For evidence of Arizona’s status as one of the nation’s fastest-growing states, consider the Phoenix exurb of Queen Creek. Located just outside that city’s metropolitan area, its population grew to 59,519 in 2020 from just 26,361 at the end of 2010 – and it grew by another 10%, to 66,346, in 2021. Of course, with this growth comes an increasing need for city services, which led the community to open a new Utility Services Department administration building in January 2021. While these are usually, one might say, utilitarian structures, this project’s architects added some industrial chic to highlight the community’s up-and-coming status through a creative use of metal wall panels.

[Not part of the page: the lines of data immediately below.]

O 6.925 7.68 20.274
H 4.969 0.692 20.663
H 5.86 12.104 20.704
O 9.846 8.78 20.856
O 10.478 11.631 20.967
Te 5.118 14.368 20.991
O 5.713 0.871 21.293
Te 6.212 2.727 21.261
O 7.181 4.466 21.316
H 9.542 6.025 21.312
H 10.578 8.279 21.305
O 11.269 15.163 21.38
O 9.925 3.405 21.542
O 1.982 7.438 21.523
Sr 3.115 10.821 21.581
O 4.174 6.32 21.682
O 3.564 13.423 21.706
Sr 2.474 3.066 21.774
O 1.498 0.303 21.919
Te 9.33 10.321 21.878
O 5.604 10.978 21.97
O 6.321 14.158 22.356
Sr 6.775 6.674 22.627
O 7.793 9.361 22.588
O 5.017 3.33 22.739
O 8.318 11.816 22.699
Sr 8.876 14.379 22.729
Te 2.614 14.911 22.658
O 7.236 2.251 22.868
O 9.243 6.148 22.951
O 2.054 5.205 23.083
O 3.561 8.79 23.076
H 8.66 1.387 23.214
Te 3.022 6.94 23.151
O 10.579 10.081 23.173
H 9.609 3.574 23.296
Te 6.75 10.843 23.39
H 6.019 13.15 23.505
O 11.411 13.62 23.599
O 9.367 0.894 23.697
H 4.28 8.953 23.737
O 3.111 11.578 24.149
O 5.108 1.053 24.245
O 9.86 3.764 24.234
Te 10.433 5.616 24.249
O 1.465 7.381 24.202
O 6.103 12.441 24.23
O 3.701 14.441 24.248
Te 6.064 2.817 24.339
O 4.293 6.496 24.374
O 5.693 9.532 24.376
O 2.369 1.831 24.509
O 6.615 4.663 24.484
H 3.268 10.842 24.814
O 7.354 7.575 24.907
H 5.078 14.961 24.9
O 7.799 10.586 25.052
Te 2.61 13.113 25.193
O 8.724 13.985 25.175
H 6.938 4.779 25.419
H 8.083 7.081 25.382
O 4.552 3.146 25.544
O 5.856 15.04 25.512
O 7.22 2.188 25.564
Sr 10.428 9.505 25.641
Te 3.844 1.278 25.689
O 1.682 5.156 25.73
O 9.413 6.26 25.749
O 10.965 12.202 25.937
O 2.07 2.048 26.034
Te 6.846 9.095 25.98
O 3.032 9.742 25.982
Sr 9.434 1.794 26.19
O 11.602 14.58 26.166
O 3.864 12.868 26.503
Sr 6.529 12.898 26.608
Te 9.852 13.773 26.58
Sr 4.269 5.613 26.719
O 5.347 8.096 26.693
O 5.798 10.486 26.997
O 8.279 8.952 27.062
O 6.776 4.97 27.227
O 11.182 7.646 27.197
O 4.58 0.89 27.289
O 9.655 4.038 27.402
Te 10.64 5.776 27.357
Te 4.119 9.532 27.43
H 6.084 0.184 27.489
O 9.687 15.405 27.546
H 7.034 2.254 27.709
O 8.856 12.719 27.669
H 3.612 11.819 27.8
H 1.978 7.799 27.852
O 7.857 2.46 28.176
O 2.226 5.335 28.261
Te 8.029 4.456 28.486
O 9.216 6.205 28.509
O 3.63 11.064 28.452
O 3.502 8.266 28.552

The new facility features more than 13,000 sq. ft. of offices, conference rooms and break space to help the town’s facilities staff be productive and comfortable. The design brings natural daylight into more than 75% of the interior area. On the exterior, designers with the Phoenix firm of Merge Architectural Group incorporated metal wall panels – along with those more often used as roofing – in several profiles and two finishes to help the building punch above its weight class, style-wise. 

Petersen was selected as the supplier for the project, and the building team installed two of the company’s PAC-CLAD standing-seam roof products vertically to create varying depth and shade patterns across the façade. These included 5,200 sq. ft. of Snap-Clad panels and almost 13,000 sq. ft. of Tite-Loc Plus panels, all in a Dark Bronze finish in 24-gauge steel. Additional Snap-Clad perforated panels in the same finish are used as façade insets to allow filtered light into interior spaces. Finally, about 1,400 sq. ft. of Petersen’s PAC-CLAD Flush panels in Long Grain Hickory finish were installed like clapboard cladding above the facility’s main entrance. Phoenix-based Starkweather Roofing provided the installation services.